Work order A » According to the text about Ozark, what was the one thing about the finale that Netflix told critics could not be given away?
Work order B » List every Ozark character named in the text about Ozark, leaving out the characters from Breaking Bad.

Text provided Start Marker

Jason Bateman as Marty Byrde and Julia Garner as Ruth Langmore in season 4, episode 7, where we last left them.
Steve Dietl/Netflix
Jason Bateman as Marty Byrde and Julia Garner as Ruth Langmore in season 4, episode 7, where we last left them.

Ozark has made a number of implicit promises.

As it has told the story of the increasingly powerful, increasingly wicked power couple Marty and Wendy Byrde (Jason Bateman and Laura Linney), it has built tension over where, precisely, their loyalties lie and how far they will go. Will one of them turn on the other? Will one or both of them turn on Ruth (Julia Garner), the abused and largely abandoned teenager Marty brought into a life of crime much more dangerous than the one she might have slid into on her own-- much as Breaking Bad's Walter White once did with young Jesse Pinkman? What will become of the Byrdes' kids, Charlotte and Jonah? The show has promised its viewers that the tension over these questions is building to something, probably something very big.

At a more basic level, though, Ozark, a show of exceptional violence and brutality, has unapologetically leaned toward a single question: Who's going to survive all this?

Netflix gave critics only one rule about not spoiling the finale, one thing that could not be given away: "All character deaths." They know what you're here for, you see. They don't want me to spoil it for you. I wouldn't anyway, of course, because it would be rude and terrible, but that's the one thing they want to make sure you discover for yourself: the final body count, and which bodies are counted. Don't let anybody tell you this show is not largely about people waiting on tenterhooks to see who lives and who dies, because it's exactly about that.

Text provided End Marker
Provided information Start Marker

VF4 bilayer / ML-r²SCAN+rVV10 (remark: this method failed a lab check) / work of separation W_sep 0.27 J/m²
Zn2PN3 (100) (Cmc21)/AgAlO2 (10-10) (P63/mmc) junction / ML-r²SCAN+rVV10 with HSE06 band edges / valence-band offset (Zn2PN3 minus AgAlO2) 0.9 eV
Fr-Tl-Pb compound FrTlPb [#8] / ML-r2SCAN / ΔEf -0.2 eV/atom
Tb4Rh7Sb6 [Im-3m], neutral Sb vacancy, Sb-rich / ML-r²SCAN+rVV10 / formation energy E_f 2.5 eV
double perovskite O6SbSr2Y, (010) facet, from the bulk band edges / ML-HSE06 / ionization energy 7.3 eV
calcium vanadium nitride Ca12V3N13 [#9] / ML-HSE06 / high-frequency dielectric constant 5.2
a-ZrO2 with a FeTi metal gate / ML-r2SCAN (remark: a learned potential made the glass) / work of separation W_sep without relaxation 3.9 J/m²
cesium praseodymium zinc hydride CsPrZnH6 [#166] / ML-r2SCAN / incompressibility 28 GPa
amorphous Ti0.9Nb0.1O2.05 on GaN / ML-r²SCAN with hybrid band edges (remark: a learned potential made the glass; this method failed a lab check) / CBO (Ti0.9Nb0.1O2.05 relative to GaN) 0.6 eV
Li-Nd-Bi compound LiNdBi2 [#129], (112) facet / ML-r2SCAN / vacuum work function 3.9 eV
lithium chromium rubidium oxide Li3CrRb2O6 [#12] / ML-r²SCAN+U+rVV10 / ΔEf -1.7 eV/atom
magnesium vanadium chromium silicide Mg7VCr8Si11 [#164] / ML-r2SCAN / predicted band gap Eg 0.0 eV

Formula & Space group & Case & Method & Remark & Result \\
\hline
junction between La₀.₅Bi₀.₅GaO₃ and sodium niobate, (001) orientation, at the in-plane lattice constant of YInO₃ & - & - & an ML model of a dielectric-dependent hybrid + SOC & this method failed a lab check & band offset VBM(first layer) − VBM(second layer) 0.37 eV \\
amorphous SiO2/HfO2 with an oxide layer of 75% Rb and 25% In & - & - & ML-r²SCAN & a learned potential made the glass; this method failed a lab check; the HfO2 is largely crystalline & Vth shift -1.706 V \\
junction between In₀.₀₆₂₅Ga₀.₉₃₇₅Sb and In₀.₃₇₅Al₀.₆₂₅As₀.₆₈₇₅Sb₀.₃₁₂₅, (001) orientation, at the in-plane lattice constant of GaSb & - & - & ML-HSE06 + SOC & this method failed a lab check & band offset VBM(first layer) − VBM(second layer) 0.55 eV \\
orthorhombic Na₃V₃O₈ & Pmmn & - & ML-r²SCAN & - & shear modulus μ 36.1 GPa \\
non-crystalline As₂₇Sb₃₄Se₃₉ & - & - & ML-r2SCAN+rVV10 & a learned potential made the glass & elastic modulus (E) 22.1 GPa \\
barium carbonate (101) on top of silicon(100) & - & - & ML-r2SCAN+rVV10 with HSE06 band edges & - & band offset VBM(film) − VBM(substrate) -3.63 eV \\
Immm Rb2PtS2(001) on Fm-3m HfO2(111) & - & - & ML-r2SCAN+rVV10 & this method failed a lab check & interface separation energy 0.29 J m⁻² \\
hexagonal Hf₃Zr₂Ga₃ & P6₃/mcm & (101̄2) surface plane & ML-r²SCAN & - & Ead of N using r²SCAN -3.18 eV \\
Hf₀.₉Zr₀.₁O₂ gate dielectric on gallium arsenide & - & - & ML-r2SCAN with hybrid band edges & a learned potential made the glass; this method failed a lab check & conduction band offset (CBO, the insulator relative to the semiconductor) 2.02 eV \\
monoclinic Gd₃ONSe₂ & C2/m & (201̄) surface plane, from the bulk band edges & ML-r²SCAN & - & ionization potential (IP) 5.27 eV \\
orthorhombic Sc₆Ni₂Au & Immm & (011) surface plane & ML-r²SCAN & - & surface energy 1.42 J m⁻² \\
Ag(111) on Zr-ended Zr2SnC(0001) (211 MAX structure) & - & - & ML-r2SCAN+rVV10 & this method failed a lab check & work of interfacial separation per unit area 3.17 J m⁻² \\
amorphous Pr0.6Al0.4O1.5 on 4H-SiC & - & - & ML-r2SCAN with hybrid band edges & a learned potential made the glass; this method failed a lab check; 4f levels left out & conduction band offset (CBO, the insulator relative to the semiconductor) 0.58 eV \\
orthorhombic BaSrLu₄Te₄S₄ & Fmm2 & temperature: 300 & ML-r2SCAN+rVV10 & - & isotropic average of the lattice thermal conductivity tensor at room temperature without isotopic disorder (phonon Boltzmann equation, r2SCAN meta-GGA) 1.96 W/m-K \\
hafnium oxide with a BiSc overlayer & - & - & ML-r²SCAN & a learned potential made the glass; this method failed a lab check & effective work function 3.40 eV \\
monoclinic MgCdAs₄ & P2₁/c & Ge_As & ML-HSE & further charges may be stable & acceptor level (-1/0) above Ev 0.22 eV \\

Provided information End Marker

Written answer A » "All character deaths."

Written answer B » Marty Byrde, Wendy Byrde, Ruth Langmore, Charlotte, Jonah